● **TASK ITEM**
In the entries below, the lines from the one with "Relaxed structures from" through the one with "H 4 4.699 6.469" are to be copied exactly; both ends count.
══════
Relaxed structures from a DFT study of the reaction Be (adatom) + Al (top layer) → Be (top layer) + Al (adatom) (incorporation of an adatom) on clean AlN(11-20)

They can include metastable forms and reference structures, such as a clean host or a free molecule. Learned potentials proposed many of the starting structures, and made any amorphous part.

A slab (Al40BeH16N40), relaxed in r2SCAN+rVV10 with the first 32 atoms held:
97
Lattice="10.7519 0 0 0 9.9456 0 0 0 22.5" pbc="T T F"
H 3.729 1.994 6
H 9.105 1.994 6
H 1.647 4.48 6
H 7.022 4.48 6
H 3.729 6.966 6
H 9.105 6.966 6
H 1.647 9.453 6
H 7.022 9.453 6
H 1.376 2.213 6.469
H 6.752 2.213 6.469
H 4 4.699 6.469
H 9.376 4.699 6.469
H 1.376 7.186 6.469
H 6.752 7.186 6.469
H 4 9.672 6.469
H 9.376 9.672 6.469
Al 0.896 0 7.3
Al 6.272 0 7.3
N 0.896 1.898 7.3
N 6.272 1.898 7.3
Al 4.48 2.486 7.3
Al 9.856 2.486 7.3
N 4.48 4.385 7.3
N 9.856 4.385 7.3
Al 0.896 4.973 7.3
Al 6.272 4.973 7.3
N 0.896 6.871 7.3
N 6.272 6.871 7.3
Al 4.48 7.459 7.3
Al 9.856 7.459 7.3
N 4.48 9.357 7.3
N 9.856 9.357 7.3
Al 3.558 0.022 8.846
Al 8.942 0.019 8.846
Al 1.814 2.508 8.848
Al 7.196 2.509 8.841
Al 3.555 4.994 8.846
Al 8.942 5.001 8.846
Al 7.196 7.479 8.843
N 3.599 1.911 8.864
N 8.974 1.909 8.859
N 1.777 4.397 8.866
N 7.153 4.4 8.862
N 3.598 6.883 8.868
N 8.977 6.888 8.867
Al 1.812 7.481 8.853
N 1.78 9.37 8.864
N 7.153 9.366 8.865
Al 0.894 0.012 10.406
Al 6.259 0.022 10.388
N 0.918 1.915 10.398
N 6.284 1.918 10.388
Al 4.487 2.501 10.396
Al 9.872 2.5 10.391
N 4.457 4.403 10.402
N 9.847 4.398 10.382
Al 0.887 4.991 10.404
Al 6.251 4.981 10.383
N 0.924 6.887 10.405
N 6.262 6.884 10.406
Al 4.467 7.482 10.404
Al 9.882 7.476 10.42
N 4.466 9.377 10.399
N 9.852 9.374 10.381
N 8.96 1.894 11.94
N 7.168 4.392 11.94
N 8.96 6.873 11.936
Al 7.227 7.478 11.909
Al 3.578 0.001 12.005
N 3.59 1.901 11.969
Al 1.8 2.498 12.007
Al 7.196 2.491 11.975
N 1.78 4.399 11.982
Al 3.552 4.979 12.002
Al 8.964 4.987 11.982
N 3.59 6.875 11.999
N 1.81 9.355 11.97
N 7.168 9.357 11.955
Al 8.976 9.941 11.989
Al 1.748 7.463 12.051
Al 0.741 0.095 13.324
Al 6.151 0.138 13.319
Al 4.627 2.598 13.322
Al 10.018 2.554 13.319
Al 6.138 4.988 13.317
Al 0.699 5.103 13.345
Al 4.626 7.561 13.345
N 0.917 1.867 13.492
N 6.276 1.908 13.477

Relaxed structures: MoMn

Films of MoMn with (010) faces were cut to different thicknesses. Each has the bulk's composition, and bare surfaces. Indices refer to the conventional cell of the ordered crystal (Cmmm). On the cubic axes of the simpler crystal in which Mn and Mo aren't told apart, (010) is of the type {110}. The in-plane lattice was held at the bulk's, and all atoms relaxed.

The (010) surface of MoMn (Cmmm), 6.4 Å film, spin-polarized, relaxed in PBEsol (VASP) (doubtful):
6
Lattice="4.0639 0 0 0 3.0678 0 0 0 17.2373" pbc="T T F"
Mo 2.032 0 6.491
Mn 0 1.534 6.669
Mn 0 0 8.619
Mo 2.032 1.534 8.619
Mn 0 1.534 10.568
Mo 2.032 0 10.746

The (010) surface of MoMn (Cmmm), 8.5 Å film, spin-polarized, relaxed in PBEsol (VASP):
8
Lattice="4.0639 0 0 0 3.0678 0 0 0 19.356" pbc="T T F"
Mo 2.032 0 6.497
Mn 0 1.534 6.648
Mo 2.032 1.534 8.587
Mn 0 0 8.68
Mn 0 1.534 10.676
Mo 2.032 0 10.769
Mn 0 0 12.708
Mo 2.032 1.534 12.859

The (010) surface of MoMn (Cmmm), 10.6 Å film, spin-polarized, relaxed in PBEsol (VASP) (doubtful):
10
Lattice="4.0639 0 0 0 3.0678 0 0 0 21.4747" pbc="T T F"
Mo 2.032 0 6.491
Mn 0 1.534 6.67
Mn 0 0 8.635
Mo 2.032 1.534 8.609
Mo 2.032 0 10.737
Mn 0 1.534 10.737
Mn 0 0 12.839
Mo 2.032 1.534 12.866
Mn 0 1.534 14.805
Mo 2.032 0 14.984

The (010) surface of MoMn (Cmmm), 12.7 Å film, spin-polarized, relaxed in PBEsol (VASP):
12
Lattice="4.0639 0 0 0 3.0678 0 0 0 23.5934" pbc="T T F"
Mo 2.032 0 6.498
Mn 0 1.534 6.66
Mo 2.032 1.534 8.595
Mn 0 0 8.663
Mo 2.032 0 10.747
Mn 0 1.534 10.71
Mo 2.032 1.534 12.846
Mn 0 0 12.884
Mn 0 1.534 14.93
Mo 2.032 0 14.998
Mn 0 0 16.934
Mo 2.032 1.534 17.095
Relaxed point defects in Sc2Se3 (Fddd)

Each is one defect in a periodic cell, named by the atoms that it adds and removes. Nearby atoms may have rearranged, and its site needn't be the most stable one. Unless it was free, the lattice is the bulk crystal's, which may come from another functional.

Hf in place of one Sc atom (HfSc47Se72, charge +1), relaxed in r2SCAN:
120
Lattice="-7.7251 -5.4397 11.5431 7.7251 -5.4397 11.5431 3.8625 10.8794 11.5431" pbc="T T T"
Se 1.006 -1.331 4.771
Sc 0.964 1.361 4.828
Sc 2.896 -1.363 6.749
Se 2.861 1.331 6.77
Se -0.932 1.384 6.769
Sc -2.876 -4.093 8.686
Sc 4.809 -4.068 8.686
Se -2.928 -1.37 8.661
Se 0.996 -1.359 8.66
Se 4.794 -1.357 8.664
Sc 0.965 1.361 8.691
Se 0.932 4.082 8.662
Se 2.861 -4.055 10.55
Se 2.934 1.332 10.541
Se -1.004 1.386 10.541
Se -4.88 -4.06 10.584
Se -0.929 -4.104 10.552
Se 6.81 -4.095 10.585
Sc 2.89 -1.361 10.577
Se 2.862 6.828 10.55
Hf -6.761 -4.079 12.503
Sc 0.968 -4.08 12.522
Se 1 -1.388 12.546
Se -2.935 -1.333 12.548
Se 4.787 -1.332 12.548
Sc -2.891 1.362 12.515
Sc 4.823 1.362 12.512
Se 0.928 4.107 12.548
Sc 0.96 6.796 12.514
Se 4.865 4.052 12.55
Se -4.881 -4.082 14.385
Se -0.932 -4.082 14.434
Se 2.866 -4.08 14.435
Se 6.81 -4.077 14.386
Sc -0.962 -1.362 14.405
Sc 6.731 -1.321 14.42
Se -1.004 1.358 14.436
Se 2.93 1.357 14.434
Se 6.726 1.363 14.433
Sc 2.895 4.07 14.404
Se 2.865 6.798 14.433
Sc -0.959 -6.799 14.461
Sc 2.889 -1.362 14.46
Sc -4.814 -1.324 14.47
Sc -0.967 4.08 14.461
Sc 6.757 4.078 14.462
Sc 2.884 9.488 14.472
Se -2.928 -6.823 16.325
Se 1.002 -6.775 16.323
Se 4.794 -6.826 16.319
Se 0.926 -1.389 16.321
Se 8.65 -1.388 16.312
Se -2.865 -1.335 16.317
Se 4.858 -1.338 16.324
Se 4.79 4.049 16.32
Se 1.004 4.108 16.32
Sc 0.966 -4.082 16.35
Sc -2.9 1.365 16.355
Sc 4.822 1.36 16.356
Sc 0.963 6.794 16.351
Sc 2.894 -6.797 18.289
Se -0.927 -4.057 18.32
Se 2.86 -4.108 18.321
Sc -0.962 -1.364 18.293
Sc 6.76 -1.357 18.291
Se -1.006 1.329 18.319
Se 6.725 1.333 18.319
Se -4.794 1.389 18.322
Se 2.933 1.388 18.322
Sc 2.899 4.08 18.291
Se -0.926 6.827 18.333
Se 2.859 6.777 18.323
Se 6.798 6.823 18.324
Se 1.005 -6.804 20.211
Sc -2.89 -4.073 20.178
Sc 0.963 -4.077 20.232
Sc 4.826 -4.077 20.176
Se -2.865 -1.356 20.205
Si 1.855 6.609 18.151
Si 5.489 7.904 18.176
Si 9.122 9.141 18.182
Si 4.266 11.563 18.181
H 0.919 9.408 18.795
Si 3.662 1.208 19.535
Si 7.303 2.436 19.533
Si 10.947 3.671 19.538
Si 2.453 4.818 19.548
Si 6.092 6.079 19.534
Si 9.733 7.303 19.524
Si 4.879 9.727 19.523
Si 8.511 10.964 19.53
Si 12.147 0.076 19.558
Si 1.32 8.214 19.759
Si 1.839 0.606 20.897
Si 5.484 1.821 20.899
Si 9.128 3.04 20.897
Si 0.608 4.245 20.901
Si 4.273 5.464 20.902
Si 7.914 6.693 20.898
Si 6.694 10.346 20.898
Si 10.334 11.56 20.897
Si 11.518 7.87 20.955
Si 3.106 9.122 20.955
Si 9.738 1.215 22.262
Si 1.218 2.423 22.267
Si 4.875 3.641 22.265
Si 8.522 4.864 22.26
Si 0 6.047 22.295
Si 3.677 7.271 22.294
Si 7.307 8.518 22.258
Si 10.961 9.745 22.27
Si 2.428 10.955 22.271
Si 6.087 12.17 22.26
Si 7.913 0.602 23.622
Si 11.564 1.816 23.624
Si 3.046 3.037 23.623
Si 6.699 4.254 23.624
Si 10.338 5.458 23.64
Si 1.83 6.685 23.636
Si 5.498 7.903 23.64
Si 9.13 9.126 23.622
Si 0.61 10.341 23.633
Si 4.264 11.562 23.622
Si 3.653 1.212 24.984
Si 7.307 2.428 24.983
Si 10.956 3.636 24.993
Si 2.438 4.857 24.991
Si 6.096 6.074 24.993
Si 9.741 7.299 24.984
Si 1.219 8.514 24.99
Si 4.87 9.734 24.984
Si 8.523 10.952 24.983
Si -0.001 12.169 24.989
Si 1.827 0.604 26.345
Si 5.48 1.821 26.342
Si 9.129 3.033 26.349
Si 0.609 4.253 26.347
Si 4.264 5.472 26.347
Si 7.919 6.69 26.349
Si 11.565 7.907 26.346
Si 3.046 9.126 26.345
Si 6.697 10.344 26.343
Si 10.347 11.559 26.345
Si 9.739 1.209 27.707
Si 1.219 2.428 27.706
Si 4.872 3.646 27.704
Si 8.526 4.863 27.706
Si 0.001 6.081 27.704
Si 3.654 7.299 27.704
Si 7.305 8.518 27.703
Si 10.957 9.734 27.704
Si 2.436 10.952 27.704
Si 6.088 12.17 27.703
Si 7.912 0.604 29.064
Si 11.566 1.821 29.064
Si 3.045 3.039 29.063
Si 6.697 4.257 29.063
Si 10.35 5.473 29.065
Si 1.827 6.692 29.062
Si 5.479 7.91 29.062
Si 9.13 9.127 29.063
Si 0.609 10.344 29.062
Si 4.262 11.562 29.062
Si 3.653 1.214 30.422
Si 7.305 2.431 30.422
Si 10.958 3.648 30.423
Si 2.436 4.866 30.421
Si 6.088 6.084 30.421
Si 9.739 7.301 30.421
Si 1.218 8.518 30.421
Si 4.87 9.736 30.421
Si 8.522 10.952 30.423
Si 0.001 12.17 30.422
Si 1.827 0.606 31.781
══════
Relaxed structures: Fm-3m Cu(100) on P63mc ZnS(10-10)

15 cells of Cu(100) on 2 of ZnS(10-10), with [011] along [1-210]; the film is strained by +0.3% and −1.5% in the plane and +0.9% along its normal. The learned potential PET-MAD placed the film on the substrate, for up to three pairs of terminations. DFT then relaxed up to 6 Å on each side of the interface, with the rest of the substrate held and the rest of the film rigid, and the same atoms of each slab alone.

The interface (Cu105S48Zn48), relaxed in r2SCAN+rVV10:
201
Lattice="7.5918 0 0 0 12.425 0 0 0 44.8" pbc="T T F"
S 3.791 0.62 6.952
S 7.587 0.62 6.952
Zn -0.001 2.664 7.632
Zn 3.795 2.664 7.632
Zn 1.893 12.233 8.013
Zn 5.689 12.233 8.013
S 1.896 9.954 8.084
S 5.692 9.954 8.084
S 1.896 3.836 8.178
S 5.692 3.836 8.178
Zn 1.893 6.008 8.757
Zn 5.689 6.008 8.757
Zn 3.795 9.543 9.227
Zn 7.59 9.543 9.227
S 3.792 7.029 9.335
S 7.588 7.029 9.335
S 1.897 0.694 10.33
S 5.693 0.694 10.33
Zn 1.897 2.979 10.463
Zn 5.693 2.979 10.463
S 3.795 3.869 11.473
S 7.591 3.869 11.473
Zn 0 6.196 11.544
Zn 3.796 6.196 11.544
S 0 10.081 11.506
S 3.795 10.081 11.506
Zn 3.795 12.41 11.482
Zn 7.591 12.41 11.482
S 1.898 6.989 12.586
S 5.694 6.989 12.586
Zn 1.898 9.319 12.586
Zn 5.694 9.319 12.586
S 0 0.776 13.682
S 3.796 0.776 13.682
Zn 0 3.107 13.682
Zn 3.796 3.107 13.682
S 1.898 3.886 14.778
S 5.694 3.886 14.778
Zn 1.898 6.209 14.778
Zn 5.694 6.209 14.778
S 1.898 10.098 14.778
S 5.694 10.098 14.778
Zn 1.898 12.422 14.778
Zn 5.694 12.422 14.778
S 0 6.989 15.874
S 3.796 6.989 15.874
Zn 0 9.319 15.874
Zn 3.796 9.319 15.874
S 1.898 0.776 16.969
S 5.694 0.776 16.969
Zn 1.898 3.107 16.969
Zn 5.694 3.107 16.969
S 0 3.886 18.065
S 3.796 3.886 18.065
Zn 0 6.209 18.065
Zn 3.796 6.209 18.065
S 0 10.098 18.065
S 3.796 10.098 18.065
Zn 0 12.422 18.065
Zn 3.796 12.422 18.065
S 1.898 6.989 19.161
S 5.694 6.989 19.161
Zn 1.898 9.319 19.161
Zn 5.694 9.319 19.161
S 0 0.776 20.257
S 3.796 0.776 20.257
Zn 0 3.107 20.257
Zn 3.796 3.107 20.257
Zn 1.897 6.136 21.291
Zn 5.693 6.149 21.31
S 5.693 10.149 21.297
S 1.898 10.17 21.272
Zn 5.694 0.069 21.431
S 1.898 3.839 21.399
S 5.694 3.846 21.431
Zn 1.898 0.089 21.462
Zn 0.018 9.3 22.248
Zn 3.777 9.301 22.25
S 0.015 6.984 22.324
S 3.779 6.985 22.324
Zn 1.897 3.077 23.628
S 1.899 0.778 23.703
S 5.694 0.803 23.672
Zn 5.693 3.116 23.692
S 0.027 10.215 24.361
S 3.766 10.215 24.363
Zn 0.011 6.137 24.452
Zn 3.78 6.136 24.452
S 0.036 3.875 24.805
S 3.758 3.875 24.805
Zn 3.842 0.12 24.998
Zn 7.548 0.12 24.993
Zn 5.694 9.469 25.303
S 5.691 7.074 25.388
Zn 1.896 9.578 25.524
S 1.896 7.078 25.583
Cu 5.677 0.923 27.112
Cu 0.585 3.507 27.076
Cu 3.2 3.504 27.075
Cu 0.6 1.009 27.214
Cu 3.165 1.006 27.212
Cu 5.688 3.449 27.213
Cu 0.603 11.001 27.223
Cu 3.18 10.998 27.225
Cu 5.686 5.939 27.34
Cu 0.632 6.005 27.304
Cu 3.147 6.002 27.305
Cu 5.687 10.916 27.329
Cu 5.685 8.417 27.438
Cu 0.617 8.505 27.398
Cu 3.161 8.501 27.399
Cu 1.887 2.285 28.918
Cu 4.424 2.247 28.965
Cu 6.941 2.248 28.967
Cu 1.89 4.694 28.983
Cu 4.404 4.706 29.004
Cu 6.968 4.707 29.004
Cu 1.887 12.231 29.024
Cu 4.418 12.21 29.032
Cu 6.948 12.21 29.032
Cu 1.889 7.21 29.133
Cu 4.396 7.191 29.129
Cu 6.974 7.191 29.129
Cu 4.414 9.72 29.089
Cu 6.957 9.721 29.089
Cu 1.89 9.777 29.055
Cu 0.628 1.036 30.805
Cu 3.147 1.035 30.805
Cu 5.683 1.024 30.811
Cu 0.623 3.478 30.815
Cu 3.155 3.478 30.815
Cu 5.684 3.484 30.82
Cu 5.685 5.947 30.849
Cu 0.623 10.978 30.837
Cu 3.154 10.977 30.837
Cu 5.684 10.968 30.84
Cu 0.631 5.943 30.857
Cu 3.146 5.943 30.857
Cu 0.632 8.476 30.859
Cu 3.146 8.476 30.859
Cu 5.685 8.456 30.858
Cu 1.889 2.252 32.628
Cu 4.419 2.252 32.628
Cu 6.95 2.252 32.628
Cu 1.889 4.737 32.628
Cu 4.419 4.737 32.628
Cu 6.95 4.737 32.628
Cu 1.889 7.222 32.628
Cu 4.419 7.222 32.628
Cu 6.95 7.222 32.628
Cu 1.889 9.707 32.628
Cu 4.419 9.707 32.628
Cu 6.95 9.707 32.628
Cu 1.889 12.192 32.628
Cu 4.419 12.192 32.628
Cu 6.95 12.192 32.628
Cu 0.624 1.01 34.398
══════
● **YOUR RESPONSE**
Relaxed structures from a DFT study of the reaction Be (adatom) + Al (top layer) → Be (top layer) + Al (adatom) (incorporation of an adatom) on clean AlN(11-20)

They can include metastable forms and reference structures, such as a clean host or a free molecule. Learned potentials proposed many of the starting structures, and made any amorphous part.

A slab (Al40BeH16N40), relaxed in r2SCAN+rVV10 with the first 32 atoms held:
97
Lattice="10.7519 0 0 0 9.9456 0 0 0 22.5" pbc="T T F"
H 3.729 1.994 6
H 9.105 1.994 6
H 1.647 4.48 6
H 7.022 4.48 6
H 3.729 6.966 6
H 9.105 6.966 6
H 1.647 9.453 6
H 7.022 9.453 6
H 1.376 2.213 6.469
H 6.752 2.213 6.469
H 4 4.699 6.469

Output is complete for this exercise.